## Task instructions:
Using the article on hidden vulnerabilities in Python, answer the following:
1. What is the name of the tool that the article introduces?
2. How many directly vulnerable packages and how many indirectly vulnerable packages were identified?
3. In which two languages, given as instances, is the code of native extensions written?

## Text for analysis:
╔══

Beyond Package Lists: Uncovering Hidden Vulnerabilities in Python

Author: Denis Avetisyan

A new approach to software security focuses on tracing dependencies beyond readily available package metadata to identify risks lurking in native libraries.

This approach constructs cross-ecosystem call graphs for Python applications and their dependencies, then leverages these graphs to computationally determine how vulnerabilities propagate from binary code throughout the interconnected system.

This paper introduces PyXSieve, a tool for cross-ecosystem dependency analysis that accurately identifies and traces vulnerabilities in Python applications through provenance analysis and the construction of call graphs.

Python applications increasingly rely on native libraries, creating a complex dependency landscape where vulnerability analysis is hampered by false positives and negatives. This paper, ‘Cross-Ecosystem Vulnerability Analysis for Python Applications’, introduces a provenance-aware approach to accurately pinpoint vulnerable packages by resolving dependencies on native libraries to specific OS package versions or upstream releases. Through content-based hashing and dynamic analysis, we construct cross-ecosystem call graphs enabling reachability analysis of vulnerable functions, identifying 39 directly and 312 indirectly vulnerable packages with up to 97% false positive reduction. Can this cross-ecosystem approach be extended to other languages and package managers to improve software supply chain security more broadly?

The Expanding Threat Landscape of Modern Python Dependencies

The pursuit of speed and efficiency in modern Python applications has led to a significant reliance on native extensions – code written in languages like C and C++ that interfaces directly with the operating system. While these extensions dramatically improve performance for computationally intensive tasks, they introduce considerable complexity into the software supply chain. A typical Python package now rarely consists solely of Python code; instead, it often incorporates numerous native extensions, each potentially harboring its own set of dependencies and vulnerabilities. This layered structure creates a cascading effect, where a compromise in a single, seemingly minor, dependency can propagate through the entire system, posing a substantial risk to application security and stability. The increasing prevalence of these extensions therefore necessitates a shift in how developers and security professionals approach vulnerability assessment and supply chain management.

The performance benefits of Python’s reliance on native extensions introduce a complex, multi-layered software supply chain that significantly expands the potential attack surface. These extensions frequently depend on system-level shared libraries – code shared across multiple applications – creating a chain of dependencies extending far beyond the Python package itself. A compromise at any point in this chain – whether within a seemingly innocuous shared library or a rarely updated component – can potentially compromise the security of the entire Python application. This layered structure makes traditional vulnerability assessments, often focused on Python packages alone, increasingly ineffective; a thorough security analysis must now account for the integrity and provenance of these underlying, cross-ecosystem dependencies, a task proving exceptionally challenging due to the scale and opacity of many software supply chains.

╚══

## Available data:

╔══

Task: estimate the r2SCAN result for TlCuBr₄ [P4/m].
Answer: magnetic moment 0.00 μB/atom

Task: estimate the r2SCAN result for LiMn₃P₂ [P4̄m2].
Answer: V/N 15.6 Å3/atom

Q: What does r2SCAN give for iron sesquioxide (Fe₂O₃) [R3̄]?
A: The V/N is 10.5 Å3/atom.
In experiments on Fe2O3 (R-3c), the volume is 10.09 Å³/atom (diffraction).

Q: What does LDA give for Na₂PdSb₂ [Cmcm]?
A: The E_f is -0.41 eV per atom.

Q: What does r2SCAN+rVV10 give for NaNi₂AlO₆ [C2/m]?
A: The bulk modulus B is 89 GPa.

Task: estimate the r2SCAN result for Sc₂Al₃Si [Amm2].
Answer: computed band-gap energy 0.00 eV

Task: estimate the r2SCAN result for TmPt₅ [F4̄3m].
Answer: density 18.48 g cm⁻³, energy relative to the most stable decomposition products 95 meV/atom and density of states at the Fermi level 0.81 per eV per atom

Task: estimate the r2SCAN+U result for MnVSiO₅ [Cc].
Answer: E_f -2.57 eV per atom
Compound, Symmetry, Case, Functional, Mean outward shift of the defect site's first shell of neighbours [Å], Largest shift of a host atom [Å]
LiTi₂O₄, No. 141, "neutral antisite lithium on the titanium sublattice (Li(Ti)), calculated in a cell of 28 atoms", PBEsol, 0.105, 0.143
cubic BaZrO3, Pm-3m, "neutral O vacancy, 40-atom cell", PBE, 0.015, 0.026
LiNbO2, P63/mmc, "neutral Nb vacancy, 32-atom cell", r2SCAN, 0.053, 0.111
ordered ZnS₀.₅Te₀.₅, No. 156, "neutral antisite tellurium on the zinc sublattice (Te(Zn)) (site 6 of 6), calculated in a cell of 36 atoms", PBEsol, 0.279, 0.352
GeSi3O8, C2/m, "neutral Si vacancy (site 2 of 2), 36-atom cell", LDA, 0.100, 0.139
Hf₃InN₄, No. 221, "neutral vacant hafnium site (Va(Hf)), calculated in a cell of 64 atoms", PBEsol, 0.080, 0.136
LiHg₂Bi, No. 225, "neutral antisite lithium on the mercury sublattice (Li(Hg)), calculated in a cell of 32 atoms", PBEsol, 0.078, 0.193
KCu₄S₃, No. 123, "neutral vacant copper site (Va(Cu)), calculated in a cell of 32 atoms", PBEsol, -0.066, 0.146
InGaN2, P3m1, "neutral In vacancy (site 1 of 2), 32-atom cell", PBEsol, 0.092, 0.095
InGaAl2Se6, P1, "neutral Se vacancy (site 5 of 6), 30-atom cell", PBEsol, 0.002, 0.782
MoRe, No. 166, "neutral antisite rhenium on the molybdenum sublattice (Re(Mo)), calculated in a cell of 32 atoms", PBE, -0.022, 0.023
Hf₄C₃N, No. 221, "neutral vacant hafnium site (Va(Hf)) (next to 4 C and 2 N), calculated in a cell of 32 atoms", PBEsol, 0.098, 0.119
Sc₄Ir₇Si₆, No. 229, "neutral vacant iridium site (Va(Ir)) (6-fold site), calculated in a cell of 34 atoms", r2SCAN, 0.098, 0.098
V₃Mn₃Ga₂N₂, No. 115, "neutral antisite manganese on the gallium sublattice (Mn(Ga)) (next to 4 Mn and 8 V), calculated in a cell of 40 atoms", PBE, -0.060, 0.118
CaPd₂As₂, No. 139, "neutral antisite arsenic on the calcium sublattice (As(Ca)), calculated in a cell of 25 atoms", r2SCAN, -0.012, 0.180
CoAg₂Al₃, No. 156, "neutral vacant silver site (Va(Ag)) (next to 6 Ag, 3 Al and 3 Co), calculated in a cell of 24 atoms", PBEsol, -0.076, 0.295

╚══
╔══

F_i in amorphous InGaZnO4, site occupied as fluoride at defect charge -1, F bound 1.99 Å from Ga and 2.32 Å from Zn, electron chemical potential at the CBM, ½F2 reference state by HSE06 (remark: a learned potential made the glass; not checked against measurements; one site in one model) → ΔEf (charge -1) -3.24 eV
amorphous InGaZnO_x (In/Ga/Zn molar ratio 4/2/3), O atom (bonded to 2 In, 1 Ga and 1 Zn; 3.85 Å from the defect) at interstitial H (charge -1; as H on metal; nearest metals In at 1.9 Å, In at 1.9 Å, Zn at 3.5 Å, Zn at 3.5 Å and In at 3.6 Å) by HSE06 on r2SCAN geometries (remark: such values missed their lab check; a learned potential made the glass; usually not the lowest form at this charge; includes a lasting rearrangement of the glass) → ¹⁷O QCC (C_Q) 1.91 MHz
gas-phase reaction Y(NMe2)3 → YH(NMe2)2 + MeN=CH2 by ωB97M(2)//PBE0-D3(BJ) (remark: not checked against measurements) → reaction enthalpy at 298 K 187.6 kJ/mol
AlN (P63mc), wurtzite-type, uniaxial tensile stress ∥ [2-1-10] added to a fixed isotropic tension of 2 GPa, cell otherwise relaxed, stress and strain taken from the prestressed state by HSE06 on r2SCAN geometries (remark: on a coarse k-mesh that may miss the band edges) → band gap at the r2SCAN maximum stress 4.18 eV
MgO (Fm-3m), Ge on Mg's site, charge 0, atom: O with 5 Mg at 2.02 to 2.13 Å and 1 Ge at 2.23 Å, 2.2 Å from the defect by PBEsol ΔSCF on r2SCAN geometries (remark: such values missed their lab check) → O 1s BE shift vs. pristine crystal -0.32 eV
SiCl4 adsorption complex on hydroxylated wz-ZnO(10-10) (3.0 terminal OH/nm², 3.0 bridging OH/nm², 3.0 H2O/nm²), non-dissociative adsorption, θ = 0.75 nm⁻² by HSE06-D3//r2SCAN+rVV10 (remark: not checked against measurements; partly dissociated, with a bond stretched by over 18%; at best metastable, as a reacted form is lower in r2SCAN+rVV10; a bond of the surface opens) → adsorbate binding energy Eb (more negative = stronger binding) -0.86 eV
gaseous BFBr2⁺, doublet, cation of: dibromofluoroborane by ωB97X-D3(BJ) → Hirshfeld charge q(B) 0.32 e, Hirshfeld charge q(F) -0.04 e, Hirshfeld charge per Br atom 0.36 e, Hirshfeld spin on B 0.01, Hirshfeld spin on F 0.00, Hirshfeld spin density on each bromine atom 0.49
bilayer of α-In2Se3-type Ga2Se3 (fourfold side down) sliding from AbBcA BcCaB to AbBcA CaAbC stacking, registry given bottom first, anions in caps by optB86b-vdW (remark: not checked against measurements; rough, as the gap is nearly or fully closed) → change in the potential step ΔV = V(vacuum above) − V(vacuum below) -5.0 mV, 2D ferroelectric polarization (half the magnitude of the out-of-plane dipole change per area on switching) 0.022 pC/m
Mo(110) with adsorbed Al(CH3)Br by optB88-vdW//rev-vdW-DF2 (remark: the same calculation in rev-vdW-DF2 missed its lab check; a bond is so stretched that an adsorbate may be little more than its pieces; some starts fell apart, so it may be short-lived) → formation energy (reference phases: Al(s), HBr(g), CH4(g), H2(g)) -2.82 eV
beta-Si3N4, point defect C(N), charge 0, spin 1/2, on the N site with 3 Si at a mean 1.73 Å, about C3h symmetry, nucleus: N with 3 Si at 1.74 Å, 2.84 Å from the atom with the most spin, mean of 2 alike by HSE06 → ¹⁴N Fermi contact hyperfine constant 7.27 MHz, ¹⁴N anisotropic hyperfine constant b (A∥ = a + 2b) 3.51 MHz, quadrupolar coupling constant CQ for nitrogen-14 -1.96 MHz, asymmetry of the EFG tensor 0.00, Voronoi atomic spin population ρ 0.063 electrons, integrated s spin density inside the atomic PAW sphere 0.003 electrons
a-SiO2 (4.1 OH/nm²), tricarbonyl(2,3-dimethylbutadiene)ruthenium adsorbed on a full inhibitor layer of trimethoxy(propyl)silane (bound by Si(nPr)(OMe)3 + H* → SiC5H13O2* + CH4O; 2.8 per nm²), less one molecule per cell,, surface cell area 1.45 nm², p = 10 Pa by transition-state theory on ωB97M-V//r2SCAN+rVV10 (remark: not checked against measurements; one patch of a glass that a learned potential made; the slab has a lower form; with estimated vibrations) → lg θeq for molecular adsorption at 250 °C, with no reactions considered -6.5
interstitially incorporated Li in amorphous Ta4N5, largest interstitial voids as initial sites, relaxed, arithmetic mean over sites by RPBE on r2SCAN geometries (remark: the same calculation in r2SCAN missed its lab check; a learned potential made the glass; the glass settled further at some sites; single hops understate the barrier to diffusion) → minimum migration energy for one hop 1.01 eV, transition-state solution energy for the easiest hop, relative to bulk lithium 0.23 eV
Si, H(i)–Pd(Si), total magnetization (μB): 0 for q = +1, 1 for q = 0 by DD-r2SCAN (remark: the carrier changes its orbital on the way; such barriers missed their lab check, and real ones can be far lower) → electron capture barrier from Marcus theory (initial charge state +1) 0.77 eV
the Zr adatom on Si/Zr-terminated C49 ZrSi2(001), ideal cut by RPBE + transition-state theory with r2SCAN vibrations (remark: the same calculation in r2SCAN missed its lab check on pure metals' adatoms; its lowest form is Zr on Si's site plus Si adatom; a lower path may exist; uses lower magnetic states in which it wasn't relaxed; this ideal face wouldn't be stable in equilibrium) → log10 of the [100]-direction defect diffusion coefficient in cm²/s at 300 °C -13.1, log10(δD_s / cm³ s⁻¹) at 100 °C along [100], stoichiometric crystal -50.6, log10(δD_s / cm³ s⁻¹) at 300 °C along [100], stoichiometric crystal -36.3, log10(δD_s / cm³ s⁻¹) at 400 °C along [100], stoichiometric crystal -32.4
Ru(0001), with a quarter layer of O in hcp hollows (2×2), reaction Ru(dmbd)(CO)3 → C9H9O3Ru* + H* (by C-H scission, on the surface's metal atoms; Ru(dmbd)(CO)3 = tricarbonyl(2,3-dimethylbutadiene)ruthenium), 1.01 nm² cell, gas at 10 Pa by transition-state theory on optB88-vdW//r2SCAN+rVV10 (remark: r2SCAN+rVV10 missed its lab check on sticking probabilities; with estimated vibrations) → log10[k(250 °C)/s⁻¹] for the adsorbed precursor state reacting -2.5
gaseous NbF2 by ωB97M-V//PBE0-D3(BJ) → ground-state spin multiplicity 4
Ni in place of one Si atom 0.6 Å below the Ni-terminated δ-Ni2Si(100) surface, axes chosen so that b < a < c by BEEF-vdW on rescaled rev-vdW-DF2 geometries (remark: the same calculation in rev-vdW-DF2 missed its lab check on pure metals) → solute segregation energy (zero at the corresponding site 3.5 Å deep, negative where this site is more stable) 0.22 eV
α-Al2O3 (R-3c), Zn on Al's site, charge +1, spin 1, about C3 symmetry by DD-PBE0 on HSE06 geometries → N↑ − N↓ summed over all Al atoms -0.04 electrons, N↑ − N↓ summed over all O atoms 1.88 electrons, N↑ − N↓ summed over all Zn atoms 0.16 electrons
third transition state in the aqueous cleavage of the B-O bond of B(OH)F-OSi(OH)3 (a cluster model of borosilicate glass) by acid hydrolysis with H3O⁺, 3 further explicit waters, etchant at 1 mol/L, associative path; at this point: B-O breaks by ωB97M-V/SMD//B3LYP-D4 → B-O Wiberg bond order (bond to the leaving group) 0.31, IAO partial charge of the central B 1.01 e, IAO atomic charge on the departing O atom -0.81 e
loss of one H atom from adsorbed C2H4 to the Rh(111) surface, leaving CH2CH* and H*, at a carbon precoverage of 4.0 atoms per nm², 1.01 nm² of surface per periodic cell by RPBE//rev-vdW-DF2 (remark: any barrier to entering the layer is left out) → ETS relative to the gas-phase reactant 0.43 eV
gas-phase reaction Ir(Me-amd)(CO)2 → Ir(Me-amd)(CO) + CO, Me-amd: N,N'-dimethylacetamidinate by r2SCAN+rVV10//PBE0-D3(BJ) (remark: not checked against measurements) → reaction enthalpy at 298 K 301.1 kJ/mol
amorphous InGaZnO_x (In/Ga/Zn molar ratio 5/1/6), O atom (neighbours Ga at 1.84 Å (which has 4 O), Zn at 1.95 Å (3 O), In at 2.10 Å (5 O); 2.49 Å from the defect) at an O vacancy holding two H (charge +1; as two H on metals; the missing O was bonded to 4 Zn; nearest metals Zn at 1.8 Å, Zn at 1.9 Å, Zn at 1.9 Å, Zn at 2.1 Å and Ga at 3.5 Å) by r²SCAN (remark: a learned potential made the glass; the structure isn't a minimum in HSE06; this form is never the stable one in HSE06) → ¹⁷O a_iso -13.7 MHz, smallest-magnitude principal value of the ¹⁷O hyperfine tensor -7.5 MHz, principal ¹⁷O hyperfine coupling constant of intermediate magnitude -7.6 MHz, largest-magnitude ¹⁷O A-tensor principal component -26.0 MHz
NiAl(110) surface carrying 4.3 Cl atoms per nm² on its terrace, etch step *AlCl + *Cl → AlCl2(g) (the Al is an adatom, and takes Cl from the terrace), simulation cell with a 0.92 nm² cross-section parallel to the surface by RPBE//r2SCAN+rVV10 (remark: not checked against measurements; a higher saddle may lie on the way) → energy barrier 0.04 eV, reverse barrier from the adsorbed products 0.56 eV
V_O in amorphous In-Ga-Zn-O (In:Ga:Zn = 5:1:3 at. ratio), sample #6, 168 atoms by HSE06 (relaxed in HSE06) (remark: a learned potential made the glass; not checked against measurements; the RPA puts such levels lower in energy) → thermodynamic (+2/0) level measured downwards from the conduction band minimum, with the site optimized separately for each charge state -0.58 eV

╚══

## Result of this exercise:
1. PyXSieve
2. 39 directly vulnerable packages and 312 indirectly vulnerable packages
3. C and C++